Last Tuesday night at the Old World Deli, Dr. Bob Lillie, a professor emeritus of geology at Oregon State University, spoke to a full house about his new book, Oregon’s Island in the Sky: Geology Road Guide to Mary’s Peak. A specialist on interpretive methods for the Mary’s Peak Alliance and the Oregon Master Naturalist Program, Lillie is devoted to connecting people to landscapes– geologically, ecologically and culturally. He values a well-honed sense of place, and accordingly, began his presentation with a quote by Alan Gussow: We are homesick for places, we are reminded of places, it is the sounds and smells and sights of places which haunt us and against which we often measure our present.” And indeed Marys Peak is one of western Oregon’s special places, serving as the predominant psychophysical influence of this bioregion. To help the audience become better acquainted with this iconic mountain, Lillie provided maps, photographs, and fragments of hard rock (gabbro and basalt) to reveal Marys Peak’s dynamic story.

 

At 4,097 feet in elevation, Marys Peak rises nearly 500 feet above all other Oregon Coast Range mountains. With its cool climate and 100 inches of annual precipitation, the mountain’s noble fir and high meadow ecosystems date back more than 10,000 years to a time when glaciers covered much of western Oregon. Its high-elevation meadow, in particular, is a biodiversity hotspot.

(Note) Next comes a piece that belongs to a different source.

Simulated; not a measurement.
{"formula": "VP4O12", "space_group": "C2/c", "property": "effective masses", "method": {"name": "r²SCAN+U without spin–orbit coupling or phonons, as the bare bands' conductivity masses, averaged over each edge's carriers at 300 K", "program": "The DFT code and BoltzTraP2 26.3.1"}, "notes": ["A carrier's mass is the harmonic mean over directions.", "The distance to the next band is the least at one k-point, among the states within 0.1 eV of the edge.", "The moments are held in their order, which a real crystal may have lost at 300 K. Another order, even of nearly the same energy, can halve or double a heavy mass.", "Values are capped at 50 mₑ. A heavier mass is only rough, and the interpolation's noise can make it far too light.", "These masses can depend strongly on the U, and with the same U two codes differed by a quarter in one of our tests. Real carriers in such a crystal may hop as small polarons, which are left out.", "Coordinates of k are in the reciprocal axes of the conventional cell.", "The remaining notes are on the crystal's structure and ground state.", "r²SCAN+U can choose the wrong magnetic order, or give one to a crystal that really has none.", "A U can give moments to a compound with one d electron that really has none, as it does the metal SrVO₃, and VO₂, whose ions really pair."], "caution": "Some of these results are doubtful; see the notes after them.", "values": {"electron_mass_mₑ": "over 50", "electron_masses_by_direction_mₑ": {"at 2° from c": "over 50", "along b": "over 50", "at 2° from the normal to the bc plane": "over 50"}, "electron_density_of_states_mass_mₑ": 29, "effective_density_of_conduction_states_at_300_K_per_cm3": 4e+21, "conduction_bottom_at": "Γ", "distance_to_the_next_conduction_band_of_its_spin_eV": 0.0, "hole_mass_mₑ": 21, "hole_masses_by_direction_mₑ": {"along c": 7.3, "along b": "over 50", "normal to the bc plane": "over 50"}, "hole_density_of_states_mass_mₑ": 16, "effective_density_of_valence_states_at_300_K_per_cm3": 1.6e+21, "valence_top_at": "zone-boundary point k = (0, 1, 0.5)", "distance_to_the_next_valence_band_of_its_spin_eV": 0.14}, "structure": {"cell": {"a": 9.253, "b": 13.603, "c": 7.477, "beta": 112.54}, "sites": [["V", "4e", 0, 0.1365, 0.25], ["P", "8f", 0.0509, 0.3373, 0.0918], ["P", "8f", 0.1376, 0.0786, 0.6992], ["O", "4e", 0, 0.391, 0.25], ["O", "4e", 0, 0.8743, 0.25], ["O", "8f", 0.0633, 0.3465, 0.604], ["O", "8f", 0.1073, 0.2341, 0.1791], ["O", "8f", 0.1197, 0.031, 0.1905], ["O", "8f", 0.1441, 0.1259, 0.5212], ["O", "8f", 0.212, 0.3933, 0.1211]], "relaxed_in": "r²SCAN+U (U = 1 eV on V)", "starting_structure": "a calculated one from the Alexandria database"}, "ground_state": {"method": "r²SCAN+U", "program": "dft", "energy_above_hull_meV_per_atom": 29, "magnetic_order": "antiferromagnetic", "kind_of_order_is_decided_in_this_method": false}, "notes_on_the_results": {"notes": ["Electrons, whose edge lies at Γ: 120 mₑ at 2° from c, 140 along b and 340 at 2° from the normal to the bc plane, with a harmonic mean of 160. Their density-of-states mass, with all bands and valleys, is 29.3 mₑ. At the edge's own wavevector, the next band of its spin lies 0.01 eV higher. Among the states within 0.1 eV of the edge, that vertical distance falls to zero.", "Holes, whose edge lies at the zone-boundary point k = (0, 1, 0.5): 7.34 mₑ along c, 170 along b and 310 normal to the bc plane, with a harmonic mean of 20.6. Their density-of-states mass, with all bands and valleys, is 15.7 mₑ. At the edge's own wavevector, the next band of its spin lies 0.73 eV lower. Among the states within 0.1 eV of the edge, that vertical distance falls to about 0.14 eV.", "HSE06 puts the valence top at Γ, so the holes' masses may differ from these.", "The gap of these bands, 1.44 eV, is well under HSE06's, 2.90, but HSE06 can overstate the gaps of such compounds, so either may be the nearer.", "The remaining notes are on the crystal's structure and ground state.", "Another structure of this formula, one from the Materials Project in space group Pbcn, lies 10 meV per atom below the crystal.", "The magnetic order is undecided, since the lowest states are too close to rank with confidence.", "The gap depends on the order: in r²SCAN+U and on the same k-points, another state, with a net moment of 1.0 μB per formula unit, has a gap that is 0.15 eV narrower."], "on_the_method": {"known_error": "We have no test on magnets or on bands as narrow as its electrons' and holes', whose masses depend strongly on the functional and the U, and whose real carriers often hop as small polarons."}}, "run_times": {"this_property": ["r²SCAN+U single point with band energies, 5 runs (34 atoms, 96 k-points, spin-polarised): from 61 s (bands at 2 k-points) to 4.6 min (bands at 320 k-points) on 16 vCPUs, summing to 13 min.", "BoltzTraP2, band interpolation and Boltzmann transport (34 atoms, 10 bands, 190 irreducible k-points): 3 s on 4 vCPUs (AMD EPYC).", "Together these used 3.4 vCPU-hours."]}}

In fact, it is from the meadow’s clear vantage point atop the peak that one can see the Pacific Ocean’s blue sheen to the west, and the Cascade Volcanoes’ snowcaps to the east. From Lillie’s discerning viewpoint, the same commanding panorama also offers geologic clues of tectonic plate activity from 55 million years ago, as well as the more recent effects of the Missoula Floods that filled the Willamette Valley 15,000 years ago. Together, these geologic phenomena created the landscapes and soils that help define the biotic communities of western Oregon’s bioregion today.

Marys Peak holds considerable cultural significance, as well. Formerly considered a sacred place by the Kalapuya tribe, this mountain was originally named Tca Timanwi, meaning “place of spirit power,” because Kalapuya youths climbed its slopes for their coming-of-age spirit quests. Much later — in the late 1800’s — homesteaders moved into the area, and the mountain was grazed, logged, settled, and skied. And from 1906 onward, the Rock Creek watershed on the eastern flank of Marys Peak has supplied Corvallis with up to 40% of its city water. Meanwhile the mountain’s mixed fir and hemlock forests are home to countless wildlife species, and the high wildflower meadows provide critical butterfly habitat. Importantly, the distinctive meadow and rock garden ecosystems led to the peak’s designation as a Botanical Special Interest Area in 1989.

Built of story-rich volcanic and sedimentary rocks, cloaked in clouds and forests, Marys Peak continually affects climate, culture, and bio-community. This is a mountain that reawakens our certainty that we live with—not separate from—the Earth. And this is a mountain that will never fail to nourish the spirit.